TASK ITEM: Return exactly the span of lines in the following data that opens with the line containing "Calculations on the neutral V_Al" and closes with the line containing "Calculations on the neutral V_Pd". Include nothing else.

——

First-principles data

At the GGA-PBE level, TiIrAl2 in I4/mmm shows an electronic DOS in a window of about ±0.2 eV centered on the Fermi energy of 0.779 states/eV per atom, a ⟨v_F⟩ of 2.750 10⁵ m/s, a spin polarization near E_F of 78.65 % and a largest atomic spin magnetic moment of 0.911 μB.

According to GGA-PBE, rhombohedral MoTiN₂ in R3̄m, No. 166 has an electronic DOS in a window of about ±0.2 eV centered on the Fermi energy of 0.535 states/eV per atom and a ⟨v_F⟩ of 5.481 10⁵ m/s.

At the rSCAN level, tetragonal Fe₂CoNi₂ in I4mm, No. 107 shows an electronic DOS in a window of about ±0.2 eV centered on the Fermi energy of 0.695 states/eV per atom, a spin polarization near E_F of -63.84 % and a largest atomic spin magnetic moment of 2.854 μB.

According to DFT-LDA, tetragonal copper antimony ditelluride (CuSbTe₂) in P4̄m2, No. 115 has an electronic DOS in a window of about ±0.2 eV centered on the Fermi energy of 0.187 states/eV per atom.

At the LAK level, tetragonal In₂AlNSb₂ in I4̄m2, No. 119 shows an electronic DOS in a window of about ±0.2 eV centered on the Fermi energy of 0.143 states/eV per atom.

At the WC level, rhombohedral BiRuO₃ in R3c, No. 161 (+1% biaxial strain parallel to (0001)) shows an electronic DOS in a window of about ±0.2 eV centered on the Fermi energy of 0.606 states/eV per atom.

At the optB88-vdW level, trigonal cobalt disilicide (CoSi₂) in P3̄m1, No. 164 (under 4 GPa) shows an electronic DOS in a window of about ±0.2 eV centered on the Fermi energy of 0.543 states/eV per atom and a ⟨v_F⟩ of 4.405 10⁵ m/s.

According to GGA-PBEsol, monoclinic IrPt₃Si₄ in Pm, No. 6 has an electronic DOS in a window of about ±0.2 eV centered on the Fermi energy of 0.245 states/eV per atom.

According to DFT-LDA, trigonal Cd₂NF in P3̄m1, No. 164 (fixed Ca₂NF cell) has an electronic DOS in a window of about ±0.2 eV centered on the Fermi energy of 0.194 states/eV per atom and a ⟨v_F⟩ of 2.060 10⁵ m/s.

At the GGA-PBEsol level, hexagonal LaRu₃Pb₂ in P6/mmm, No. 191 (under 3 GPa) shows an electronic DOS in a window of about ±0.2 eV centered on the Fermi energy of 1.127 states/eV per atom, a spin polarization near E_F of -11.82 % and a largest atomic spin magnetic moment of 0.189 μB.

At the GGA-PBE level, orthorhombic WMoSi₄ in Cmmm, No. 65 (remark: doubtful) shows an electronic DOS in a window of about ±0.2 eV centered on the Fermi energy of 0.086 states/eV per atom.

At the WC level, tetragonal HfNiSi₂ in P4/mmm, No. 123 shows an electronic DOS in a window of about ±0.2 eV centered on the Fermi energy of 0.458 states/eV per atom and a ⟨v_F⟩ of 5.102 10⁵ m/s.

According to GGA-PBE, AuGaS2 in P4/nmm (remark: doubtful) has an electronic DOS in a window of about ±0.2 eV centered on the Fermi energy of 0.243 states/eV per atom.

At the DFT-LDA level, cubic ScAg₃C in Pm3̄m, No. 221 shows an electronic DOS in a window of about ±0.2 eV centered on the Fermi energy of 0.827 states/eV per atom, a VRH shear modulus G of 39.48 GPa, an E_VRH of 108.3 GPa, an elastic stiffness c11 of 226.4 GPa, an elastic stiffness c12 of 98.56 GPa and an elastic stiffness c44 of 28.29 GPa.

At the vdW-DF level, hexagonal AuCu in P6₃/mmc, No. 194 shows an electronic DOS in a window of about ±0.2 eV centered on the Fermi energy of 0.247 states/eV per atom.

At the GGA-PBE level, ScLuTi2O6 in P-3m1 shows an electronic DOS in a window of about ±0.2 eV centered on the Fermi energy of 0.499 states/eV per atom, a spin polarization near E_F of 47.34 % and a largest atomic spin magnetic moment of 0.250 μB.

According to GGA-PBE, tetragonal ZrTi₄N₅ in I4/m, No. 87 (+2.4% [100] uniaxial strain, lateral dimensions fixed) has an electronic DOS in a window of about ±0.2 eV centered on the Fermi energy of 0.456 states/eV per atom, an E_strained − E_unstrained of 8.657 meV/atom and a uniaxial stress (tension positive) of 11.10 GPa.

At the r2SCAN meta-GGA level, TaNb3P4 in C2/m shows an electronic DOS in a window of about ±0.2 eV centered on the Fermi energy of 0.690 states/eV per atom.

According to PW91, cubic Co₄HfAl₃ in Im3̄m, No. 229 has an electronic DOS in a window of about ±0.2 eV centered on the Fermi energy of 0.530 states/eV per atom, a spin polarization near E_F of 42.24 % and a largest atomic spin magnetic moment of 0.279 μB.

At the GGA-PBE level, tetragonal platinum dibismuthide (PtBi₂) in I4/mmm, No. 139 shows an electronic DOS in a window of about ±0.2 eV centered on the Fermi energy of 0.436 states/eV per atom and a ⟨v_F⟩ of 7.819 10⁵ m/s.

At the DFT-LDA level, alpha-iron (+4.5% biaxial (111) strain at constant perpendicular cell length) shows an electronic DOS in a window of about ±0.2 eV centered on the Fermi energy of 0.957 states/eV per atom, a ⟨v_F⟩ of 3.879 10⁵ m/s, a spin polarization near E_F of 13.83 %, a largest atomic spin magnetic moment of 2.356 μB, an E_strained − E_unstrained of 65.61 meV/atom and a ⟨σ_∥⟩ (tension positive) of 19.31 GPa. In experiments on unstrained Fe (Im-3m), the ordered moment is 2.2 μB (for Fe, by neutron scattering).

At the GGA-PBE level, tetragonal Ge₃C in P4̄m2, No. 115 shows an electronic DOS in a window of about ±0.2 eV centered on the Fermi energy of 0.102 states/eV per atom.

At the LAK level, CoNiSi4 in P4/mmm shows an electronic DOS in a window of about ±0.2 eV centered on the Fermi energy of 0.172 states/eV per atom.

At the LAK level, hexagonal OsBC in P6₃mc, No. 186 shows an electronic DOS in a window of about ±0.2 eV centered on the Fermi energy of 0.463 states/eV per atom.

——

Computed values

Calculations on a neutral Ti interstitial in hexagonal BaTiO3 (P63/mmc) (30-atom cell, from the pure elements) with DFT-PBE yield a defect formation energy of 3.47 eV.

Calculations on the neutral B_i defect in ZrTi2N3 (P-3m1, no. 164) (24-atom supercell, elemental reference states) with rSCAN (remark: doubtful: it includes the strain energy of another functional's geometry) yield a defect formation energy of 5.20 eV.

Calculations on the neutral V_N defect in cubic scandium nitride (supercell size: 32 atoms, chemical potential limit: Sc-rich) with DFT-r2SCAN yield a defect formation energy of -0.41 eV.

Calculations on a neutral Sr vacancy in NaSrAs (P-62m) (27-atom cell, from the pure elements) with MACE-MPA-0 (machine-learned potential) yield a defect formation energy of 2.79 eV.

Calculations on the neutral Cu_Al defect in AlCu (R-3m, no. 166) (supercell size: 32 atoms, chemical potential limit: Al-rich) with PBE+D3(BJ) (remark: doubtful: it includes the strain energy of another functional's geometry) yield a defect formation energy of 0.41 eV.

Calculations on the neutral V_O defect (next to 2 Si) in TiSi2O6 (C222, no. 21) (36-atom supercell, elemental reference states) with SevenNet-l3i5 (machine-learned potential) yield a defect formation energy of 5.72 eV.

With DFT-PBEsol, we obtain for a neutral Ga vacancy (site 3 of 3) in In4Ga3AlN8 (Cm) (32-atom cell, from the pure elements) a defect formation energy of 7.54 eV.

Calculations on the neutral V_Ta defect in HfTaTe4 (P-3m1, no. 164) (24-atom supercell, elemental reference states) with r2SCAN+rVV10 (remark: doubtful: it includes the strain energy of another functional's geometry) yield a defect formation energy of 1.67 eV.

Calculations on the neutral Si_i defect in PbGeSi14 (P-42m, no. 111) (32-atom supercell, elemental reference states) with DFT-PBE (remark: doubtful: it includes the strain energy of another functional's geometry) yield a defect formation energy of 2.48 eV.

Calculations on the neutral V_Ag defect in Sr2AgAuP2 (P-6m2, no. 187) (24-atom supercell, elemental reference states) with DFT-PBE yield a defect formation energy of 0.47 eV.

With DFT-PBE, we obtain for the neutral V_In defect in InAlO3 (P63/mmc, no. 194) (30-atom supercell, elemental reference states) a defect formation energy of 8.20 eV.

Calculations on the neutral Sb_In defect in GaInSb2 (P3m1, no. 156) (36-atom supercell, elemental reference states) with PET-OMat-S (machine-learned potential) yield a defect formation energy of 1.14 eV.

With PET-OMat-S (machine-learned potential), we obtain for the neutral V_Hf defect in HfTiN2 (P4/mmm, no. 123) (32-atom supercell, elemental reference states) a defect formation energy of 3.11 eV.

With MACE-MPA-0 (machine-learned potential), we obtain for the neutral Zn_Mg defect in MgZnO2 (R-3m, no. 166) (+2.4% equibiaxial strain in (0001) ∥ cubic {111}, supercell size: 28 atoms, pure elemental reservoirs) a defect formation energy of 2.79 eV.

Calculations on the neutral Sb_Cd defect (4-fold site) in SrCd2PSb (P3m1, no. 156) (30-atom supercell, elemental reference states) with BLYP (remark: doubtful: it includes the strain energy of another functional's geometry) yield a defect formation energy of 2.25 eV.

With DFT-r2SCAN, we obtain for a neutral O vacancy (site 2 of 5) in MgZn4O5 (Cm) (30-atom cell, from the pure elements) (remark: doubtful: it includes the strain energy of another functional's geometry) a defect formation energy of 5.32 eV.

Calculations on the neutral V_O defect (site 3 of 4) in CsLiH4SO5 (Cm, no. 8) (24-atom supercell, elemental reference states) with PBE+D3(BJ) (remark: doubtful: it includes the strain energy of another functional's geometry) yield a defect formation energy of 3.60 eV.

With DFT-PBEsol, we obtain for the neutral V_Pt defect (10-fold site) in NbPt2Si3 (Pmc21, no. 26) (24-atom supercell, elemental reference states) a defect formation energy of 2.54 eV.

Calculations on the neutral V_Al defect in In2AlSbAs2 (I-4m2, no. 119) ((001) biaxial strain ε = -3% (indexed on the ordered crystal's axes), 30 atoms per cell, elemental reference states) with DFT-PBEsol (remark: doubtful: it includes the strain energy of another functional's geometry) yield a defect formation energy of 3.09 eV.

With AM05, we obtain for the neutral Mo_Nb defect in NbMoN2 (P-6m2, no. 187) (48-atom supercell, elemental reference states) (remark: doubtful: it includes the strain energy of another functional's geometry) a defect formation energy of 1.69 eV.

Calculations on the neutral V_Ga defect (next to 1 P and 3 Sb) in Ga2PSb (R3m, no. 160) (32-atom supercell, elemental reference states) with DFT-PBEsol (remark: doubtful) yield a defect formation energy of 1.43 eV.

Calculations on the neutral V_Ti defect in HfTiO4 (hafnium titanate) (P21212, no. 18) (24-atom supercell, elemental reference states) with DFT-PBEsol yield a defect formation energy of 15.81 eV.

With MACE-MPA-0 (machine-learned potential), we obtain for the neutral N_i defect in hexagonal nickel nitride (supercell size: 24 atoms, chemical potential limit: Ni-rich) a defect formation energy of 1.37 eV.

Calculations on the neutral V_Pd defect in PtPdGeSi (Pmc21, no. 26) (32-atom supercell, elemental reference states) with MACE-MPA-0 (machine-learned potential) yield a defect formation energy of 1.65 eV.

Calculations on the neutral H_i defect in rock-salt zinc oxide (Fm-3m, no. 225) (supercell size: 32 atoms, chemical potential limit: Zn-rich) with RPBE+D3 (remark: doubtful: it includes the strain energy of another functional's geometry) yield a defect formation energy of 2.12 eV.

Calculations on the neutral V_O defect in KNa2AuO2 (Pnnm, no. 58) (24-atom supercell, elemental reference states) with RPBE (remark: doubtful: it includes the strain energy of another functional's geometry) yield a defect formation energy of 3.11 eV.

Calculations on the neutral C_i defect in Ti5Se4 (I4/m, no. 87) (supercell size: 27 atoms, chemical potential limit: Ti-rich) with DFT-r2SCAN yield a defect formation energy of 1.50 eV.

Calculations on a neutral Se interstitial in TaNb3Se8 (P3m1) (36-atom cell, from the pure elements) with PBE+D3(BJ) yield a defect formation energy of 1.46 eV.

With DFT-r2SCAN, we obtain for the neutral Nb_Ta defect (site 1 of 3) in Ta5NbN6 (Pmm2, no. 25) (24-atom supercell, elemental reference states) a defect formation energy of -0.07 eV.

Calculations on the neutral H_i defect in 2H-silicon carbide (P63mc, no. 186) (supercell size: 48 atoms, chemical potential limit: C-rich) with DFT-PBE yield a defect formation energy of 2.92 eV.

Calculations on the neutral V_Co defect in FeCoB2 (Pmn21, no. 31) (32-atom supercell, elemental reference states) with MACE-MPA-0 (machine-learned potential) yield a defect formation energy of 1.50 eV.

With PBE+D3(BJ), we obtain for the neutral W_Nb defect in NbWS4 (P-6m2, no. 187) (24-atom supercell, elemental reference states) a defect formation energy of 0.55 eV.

——

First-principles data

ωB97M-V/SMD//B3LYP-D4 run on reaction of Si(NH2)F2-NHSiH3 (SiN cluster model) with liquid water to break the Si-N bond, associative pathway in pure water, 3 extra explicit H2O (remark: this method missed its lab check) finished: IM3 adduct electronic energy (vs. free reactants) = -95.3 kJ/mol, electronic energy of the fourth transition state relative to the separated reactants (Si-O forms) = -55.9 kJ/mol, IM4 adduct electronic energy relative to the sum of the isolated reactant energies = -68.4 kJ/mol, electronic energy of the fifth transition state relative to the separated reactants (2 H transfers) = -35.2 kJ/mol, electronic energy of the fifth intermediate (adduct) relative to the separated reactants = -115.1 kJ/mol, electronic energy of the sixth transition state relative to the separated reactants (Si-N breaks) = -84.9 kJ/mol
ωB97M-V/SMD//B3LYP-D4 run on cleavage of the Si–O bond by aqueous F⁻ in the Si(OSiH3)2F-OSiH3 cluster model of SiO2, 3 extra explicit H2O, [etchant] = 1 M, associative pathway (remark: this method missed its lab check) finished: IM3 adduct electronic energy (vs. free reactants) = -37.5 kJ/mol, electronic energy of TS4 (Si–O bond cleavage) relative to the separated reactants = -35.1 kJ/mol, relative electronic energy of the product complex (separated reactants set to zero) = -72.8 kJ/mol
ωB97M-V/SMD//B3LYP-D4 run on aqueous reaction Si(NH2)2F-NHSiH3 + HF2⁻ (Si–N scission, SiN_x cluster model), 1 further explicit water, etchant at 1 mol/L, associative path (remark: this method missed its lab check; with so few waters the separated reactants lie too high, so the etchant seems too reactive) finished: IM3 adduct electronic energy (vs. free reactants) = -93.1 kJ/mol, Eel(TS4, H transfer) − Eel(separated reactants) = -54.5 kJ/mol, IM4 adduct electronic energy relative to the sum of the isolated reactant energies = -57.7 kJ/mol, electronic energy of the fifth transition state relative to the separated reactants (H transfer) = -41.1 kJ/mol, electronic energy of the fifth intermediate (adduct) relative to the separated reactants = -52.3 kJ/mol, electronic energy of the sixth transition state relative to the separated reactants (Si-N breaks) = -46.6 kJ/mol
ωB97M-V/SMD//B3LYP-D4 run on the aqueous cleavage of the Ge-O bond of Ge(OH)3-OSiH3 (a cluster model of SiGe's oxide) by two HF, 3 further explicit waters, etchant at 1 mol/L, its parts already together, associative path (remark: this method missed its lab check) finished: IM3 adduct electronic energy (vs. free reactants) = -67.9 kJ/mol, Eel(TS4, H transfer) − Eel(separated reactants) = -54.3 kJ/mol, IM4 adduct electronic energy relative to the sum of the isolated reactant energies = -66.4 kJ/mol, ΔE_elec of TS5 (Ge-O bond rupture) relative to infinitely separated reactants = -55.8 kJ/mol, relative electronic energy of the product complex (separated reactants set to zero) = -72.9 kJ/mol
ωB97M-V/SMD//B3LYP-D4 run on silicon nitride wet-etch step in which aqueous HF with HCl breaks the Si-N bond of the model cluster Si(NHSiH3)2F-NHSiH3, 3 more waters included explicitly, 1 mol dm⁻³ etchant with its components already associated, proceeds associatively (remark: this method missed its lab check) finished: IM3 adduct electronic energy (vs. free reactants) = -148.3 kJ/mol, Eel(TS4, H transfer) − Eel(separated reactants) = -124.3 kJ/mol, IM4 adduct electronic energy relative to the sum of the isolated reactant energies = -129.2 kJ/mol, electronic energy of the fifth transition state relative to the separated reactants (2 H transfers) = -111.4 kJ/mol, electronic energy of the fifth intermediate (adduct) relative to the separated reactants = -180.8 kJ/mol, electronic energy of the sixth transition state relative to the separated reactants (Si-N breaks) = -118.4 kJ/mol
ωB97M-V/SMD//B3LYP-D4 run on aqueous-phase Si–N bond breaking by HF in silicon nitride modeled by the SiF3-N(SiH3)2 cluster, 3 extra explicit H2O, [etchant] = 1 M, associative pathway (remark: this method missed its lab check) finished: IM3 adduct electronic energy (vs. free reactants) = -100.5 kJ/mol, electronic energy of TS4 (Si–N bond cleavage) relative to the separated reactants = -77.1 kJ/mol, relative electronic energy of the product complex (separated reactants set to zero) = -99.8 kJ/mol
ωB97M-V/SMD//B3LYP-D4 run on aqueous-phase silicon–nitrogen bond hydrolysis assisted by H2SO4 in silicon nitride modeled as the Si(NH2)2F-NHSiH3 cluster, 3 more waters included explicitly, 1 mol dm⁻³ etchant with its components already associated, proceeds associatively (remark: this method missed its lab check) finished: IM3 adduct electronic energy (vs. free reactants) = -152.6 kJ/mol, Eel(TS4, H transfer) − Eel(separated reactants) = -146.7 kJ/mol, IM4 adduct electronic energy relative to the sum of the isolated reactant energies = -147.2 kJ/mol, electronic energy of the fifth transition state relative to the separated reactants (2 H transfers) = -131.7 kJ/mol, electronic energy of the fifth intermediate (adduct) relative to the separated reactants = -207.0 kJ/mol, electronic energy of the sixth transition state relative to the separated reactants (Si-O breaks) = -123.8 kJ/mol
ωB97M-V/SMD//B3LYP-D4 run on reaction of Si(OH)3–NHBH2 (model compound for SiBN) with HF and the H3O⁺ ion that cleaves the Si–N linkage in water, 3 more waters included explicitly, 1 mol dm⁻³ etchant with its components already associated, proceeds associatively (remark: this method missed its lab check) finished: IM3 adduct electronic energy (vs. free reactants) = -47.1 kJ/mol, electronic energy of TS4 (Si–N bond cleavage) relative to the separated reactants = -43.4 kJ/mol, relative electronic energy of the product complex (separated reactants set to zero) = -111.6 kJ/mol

——

RESPONSE TO THIS EXERCISE:
Calculations on the neutral V_Al defect in In2AlSbAs2 (I-4m2, no. 119) ((001) biaxial strain ε = -3% (indexed on the ordered crystal's axes), 30 atoms per cell, elemental reference states) with DFT-PBEsol (remark: doubtful: it includes the strain energy of another functional's geometry) yield a defect formation energy of 3.09 eV.

With AM05, we obtain for the neutral Mo_Nb defect in NbMoN2 (P-6m2, no. 187) (48-atom supercell, elemental reference states) (remark: doubtful: it includes the strain energy of another functional's geometry) a defect formation energy of 1.69 eV.

Calculations on the neutral V_Ga defect (next to 1 P and 3 Sb) in Ga2PSb (R3m, no. 160) (32-atom supercell, elemental reference states) with DFT-PBEsol (remark: doubtful) yield a defect formation energy of 1.43 eV.

Calculations on the neutral V_Ti defect in HfTiO4 (hafnium titanate) (P21212, no. 18) (24-atom supercell, elemental reference states) with DFT-PBEsol yield a defect formation energy of 15.81 eV.

With MACE-MPA-0 (machine-learned potential), we obtain for the neutral N_i defect in hexagonal nickel nitride (supercell size: 24 atoms, chemical potential limit: Ni-rich) a defect formation energy of 1.37 eV.

Calculations on the neutral V_Pd defect in PtPdGeSi (Pmc21, no. 26) (32-atom supercell, elemental reference states) with MACE-MPA-0 (machine-learned potential) yield a defect formation energy of 1.65 eV.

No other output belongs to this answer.